1307.1357 (I. de Gregorio-Monsalvo et al.)

Unveiling the gas and dust disk structure in HD 163296 using ALMA observations    [PDF]

I. de Gregorio-Monsalvo, F. Ménard, W. Dent, C. Pinte, C. López, P. Klaassen, A. Hales, P. Cortés, M. G. Rawlings, K. Tachihara, L. Testi, S. Takahashi, E. Chapillon, G. Mathews, A. Juhasz, E. Akiyama, A. E. Higuchi, M. Saito, L. - Å. Nyman, N. Phillips, J. Rodń, S. Corder, T. Van Kempen
Aims: The aim of this work is to study the structure of the protoplanetary disk surrounding the Herbig Ae star HD 163296. Methods: We have used high-resolution and high-sensitivity ALMA observations of the CO(3-2) emission line and the continuum at 850 microns, as well as the 3- dimensional radiative transfer code MCFOST to model the data presented in this work. Results: The CO(3-2) emission unveils for the first time at sub-millimeter frequencies the vertical structure details of a gaseous disk in Keplerian rotation, showing the back- and the front-side of a flared disk. Continuum emission at 850 microns reveals a compact dust disk with a 240 AU outer radius and a surface brightness profile that shows a very steep decline at radius larger than 125 AU. The gaseous disk is more than two times larger than the dust disk, with a similar critical radius but with a shallower radial profile.

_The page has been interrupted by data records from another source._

Values estimated by a neural network for known or invented materials (not calculations)

CdTl$_2$SiSe$_4$ (I$\bar{4}$2m), neutral missing Se atom (V$_\text{Se}$), Se-rich limit by ML-r2SCAN+rVV10 → formation enthalpy 2.2 eV
potassium cobalt iridium sulfide K$_4$CoIr$_3$S$_8$ (R$\bar{3}$m), neutral missing Ir atom (V$_\text{Ir}$), Ir-rich limit by ML-r2SCAN+rVV10 → formation enthalpy 2.6 eV
Mn7NiTe7RuO24 (Pnma), neutral O vacancy, O-rich by ML-r²SCAN → formation enthalpy 2.4 eV
ScAg2In (Fm-3m), neutral Sc vacancy, Sc-rich by ML-r²SCAN → formation enthalpy 1.6 eV
Tl$_2$GeS$_3$ (P2$_1$/c), neutral missing S atom (V$_\text{S}$), S-rich limit by ML-r2SCAN+rVV10 → formation enthalpy 1.5 eV
BaMo2S3 (P-1), neutral S vacancy, S-rich by ML-r2SCAN+rVV10 → formation enthalpy 3.7 eV
neodymium molybdenum oxide Nd$_2$Mo$_3$O$_{12}$ (Pbcn), neutral missing O atom (V$_\text{O}$), O-rich limit by ML-r2SCANh → formation enthalpy 5.3 eV
lithium magnesium gallium sulfide LiMg$_2$GaS$_4$ (I$\bar{4}$2m), neutral missing Li atom (V$_\text{Li}$), Li-rich limit by ML-r2SCAN+rVV10 → formation enthalpy 4.3 eV
copper nickel hafnium oxide CuNiHfO$_4$ (P$\bar{1}$), neutral missing Hf atom (V$_\text{Hf}$), Hf-rich limit by ML-r2SCAN+U → formation enthalpy 13.3 eV
zirconium vanadium oxide ZrVO$_4$ (I4$_1$/a), neutral missing vanadium atom (Va$_\text{V}$), V-rich limit by ML-r2SCAN+U → formation enthalpy 6.1 eV
magnesium barium sulfide MgBaS$_2$ (P$\bar{4}$m2), neutral missing S atom (V$_\text{S}$), S-rich limit by ML-r²SCAN → formation enthalpy 4.6 eV
lanthanum copper oxide LaCu$_3$O$_6$ (Cccm), neutral missing O atom (V$_\text{O}$), O-rich limit by ML-r²SCAN → formation enthalpy 1.3 eV
AuPS$_4$ (P$\bar{1}$), neutral missing S atom (V$_\text{S}$), S-rich limit by ML-r2SCAN+rVV10 → formation enthalpy 1.1 eV
Pd2HfSn (P4/mmm), neutral Pd vacancy, Pd-rich by ML-r²SCAN → formation enthalpy 1.3 eV
intermetallic Sr$_6$TiAlZn$_6$ (P6$_3$/mmc), neutral missing Sr atom (V$_\text{Sr}$), Sr-rich limit by ML-r²SCAN → formation enthalpy 1.3 eV
aluminum tantalum nitride AlTa$_3$N$_6$ (P$\bar{4}$m2), neutral missing Ta atom (V$_\text{Ta}$), Ta-rich limit by ML-r²SCAN → formation enthalpy 8.6 eV
ZrPt2Cu (P4/mmm), neutral Pt vacancy, Pt-rich by ML-r²SCAN → formation enthalpy 2.1 eV
TaCu$_3$TeSe$_3$ (R3m), neutral missing Te atom (V$_\text{Te}$), Te-rich limit by ML-HSE → formation enthalpy 3.8 eV
Fe2PtSi (P42/mmc), neutral Fe vacancy, Fe-rich by ML-r²SCAN → formation enthalpy 0.8 eV
niobium aluminum carbide Nb$_{12}$Al$_3$C$_8$ (P6$_3$/mcm), neutral missing Al atom (V$_\text{Al}$), Al-rich limit by ML-r²SCAN → formation enthalpy 2.7 eV
intermetallic Ti$_5$Ga$_3$ (I4/mcm), neutral missing Ga atom (V$_\text{Ga}$), Ga-rich limit by ML-r²SCAN → formation enthalpy 2.9 eV
Li7Zr3Ga2O4 (I4mm), neutral Zr vacancy, Zr-rich by ML-r²SCAN → formation enthalpy 2.1 eV
Ag4Cd8Si3O16 (P-3m1), neutral O vacancy, O-rich by ML-HSE → formation enthalpy 2.8 eV
intermetallic FeZr$_{13}$ (C2/m), neutral missing Zr atom (V$_\text{Zr}$), Zr-rich limit by ML-r²SCAN → formation enthalpy 2.0 eV
Be$_2$B$_2$O$_5$ (C2/c), neutral missing O atom (V$_\text{O}$), O-rich limit by ML-r2SCAN+rVV10 → formation enthalpy 7.2 eV
Hf2Mn3Cu5O14 (P-1), neutral O vacancy, O-rich by ML-r2SCAN+rVV10 → formation enthalpy 2.8 eV
zinc tin sulfide Zn$_2$SnS$_4$ (I$\bar{4}$2m), neutral missing Zn atom (V$_\text{Zn}$), Zn-rich limit by ML-r2SCAN+rVV10 → formation enthalpy 4.2 eV
HgSnCdCa$_3$S$_6$ (C2/c), neutral missing S atom (V$_\text{S}$), S-rich limit by ML-r²SCAN → formation enthalpy 2.4 eV
osmium sulfide OsS$_2$ (Pbca), neutral missing S atom (V$_\text{S}$), S-rich limit by ML-r2SCAN+rVV10 → formation enthalpy 4.0 eV
La21CoIr2 (C2), neutral Co vacancy, Co-rich by ML-r²SCAN → formation enthalpy 0.6 eV
intermetallic Sc$_8$Ni$_2$Ru (C2/m), neutral missing Ni atom (V$_\text{Ni}$), Ni-rich limit by ML-r2SCAN+rVV10 → formation enthalpy 1.8 eV
Y2SiO4S (Pc), neutral O vacancy, O-rich by ML-r²SCAN → formation enthalpy 6.0 eV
Task: estimate the ML-r²SCAN+rVV10 result for a V_Se⁰ center in CdPtRh₂Se₆ [I4/mmm, tetragonal] (Se-rich).
Answer: formation energy 2.14 eV

Q: What does ML-r²SCANh give for a neutral Te vacancy in MgZn2Te3 [P21] (Te-rich)?
A: The formation energy is 3.54 eV.

Q: What does ML-r2SCAN give for a neutral Mn vacancy in Sr3Mn2Zn9 [Immm] (Mn-rich)?
A: The formation energy is 0.71 eV.

Task: estimate the ML-r2SCAN result for a V_O⁰ center in MgIn₂Ir₂Pb₂O₁₁ [Cc, monoclinic] (O-rich).
Answer: formation energy 1.07 eV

Radiative transfer models of the continuum data confirms the need for a sharp outer edge to the dust disk. The models for the CO(3-2) channel map require the disk to be slightly more geometrically thick than previous models suggested, and that the temperature at which CO gas becomes depleted (frozen-out) from the outer regions of the disk midplane is T < 20 K, in agreement with previous studies.